We strongly suspect that, when prices start to drop steadily and in earnest, foreign momentum players will add to supply; they’ll try to dump assets dropping in value.
This is contrary to the buy-low/sell-high strategies of value investors and contrarians. Foreign speculators who have participated in this bubble are no smarter than all of our local amateur speculators. They bought the mo’ on the way up, and they’ll sell the mo’ on the way down, on average at a large loss. Perhaps articles like the one below will start getting them ready to reach for the trigger. “Bubbles burst”, “could drop by 30%”, “settling down”… None of these terms sit well with a momentum investor. -vreaa
From ‘After Frenzy, Vancouver Property Sales Slow’ at the ‘International Property Journal’ [8 Sep 2010], by Kevin Brass, a ‘global property analyst’ who has written for ‘the International Herald Tribune and the New York Times’.

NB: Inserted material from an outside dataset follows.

amorphous InGaZnO₄ quenched at 270 K/ps, O atom (neighbours Ga at 1.86 Å (which has 4 O), In at 2.08 Å (5 O), Zn at 2.24 Å (6 O), In at 2.30 Å (4 O); 3.53 Å from the defect) at an O vacancy holding one H (charge -1; as H on metal; the missing O was bonded to 2 In, 1 Ga and 1 Zn; nearest metals In at 1.9 Å, Ga at 1.9 Å, Zn at 2.0 Å, In at 2.7 Å and Ga at 3.6 Å) / HSE06 on r²SCAN geometries (remark: such values missed their lab check; a learned potential made the glass; it may ionize in a larger cell; metals trap two of the electrons, and in HSE06 such forms are almost never as stable as charge +1) / ¹⁷O quadrupolar coupling constant C_Q: -3.26 MHz / quadrupolar asymmetry parameter η_Q: 0.37
amorphous SiO2 with 4.1 OH per nm², reaction [C6H4N3]* + HfCp(NMe2)3 → NMe2* + [C6H4N3]Hf(C5H5)(NMe2)2 (HfCp(NMe2)3 = (cyclopentadienyl)tris(dimethylamido)hafnium) at a full inhibitor layer of benzotriazole (bound by benzotriazole + OH* → C6H4N3* + H2O; 2.1 per nm²), 1.45 nm² cell, gas at 10 Pa / transition-state theory on r²SCAN+rVV10 (remark: not checked against measurements; an unconfirmed saddle; one patch of a glass that a learned potential made; the slab has a lower form; with estimated vibrations) / log10 of the frequency factor for reaction of the adsorbed molecule in s⁻¹ at 250 °C: 10.2 / log10 of the forward rate constant from the adsorbed state (s⁻¹) at 250 °C: -1.5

“Vancouver real estate’s record-setting, economy-defying sales surge may be drawing to an end. In August, Vancouver area sales declined 36 percent from the same month of 2009.”
“International buyers helped fuel the surge, especially investors from mainland China.”
“Not everyone is so sure the market is stabilizing. A recent report from the Canadian Centre for Policy Alternatives warned that Vancouver’s real estate market could be a bubble ready to burst. Values could drop by 30 percent if interest rates rise, according to the report.”
“The real question is how long prices grind lower after that phase, and how many years it will last,” former MP and author Garth Turner told a reporter for ctvbc.ca. “Those who thought real estate would always rise in value were blinded by the industry and by the cheapest mortgage rates ever. All booms end badly, and all bubbles burst.”
“I think [the market] is settling down more,” Tsur Somerville, director of the centre for urban economics and real estate in the Sauder School of Business at the University of B.C., told the Vancouver Sun.

































I guess this so-called “expert” knows nothing of DEMAND! Volume of transactions does not drive price – DEMAND and supply drives price. There are tour groups organized from China of buisiness owners who travel to Vancouver to BUY houses. They are not looking for Vegas-style Repo deals, but rather buying 6 figure properties (not hard here). Where else in the world does this happen. The experts are out of touch with the street (as usual).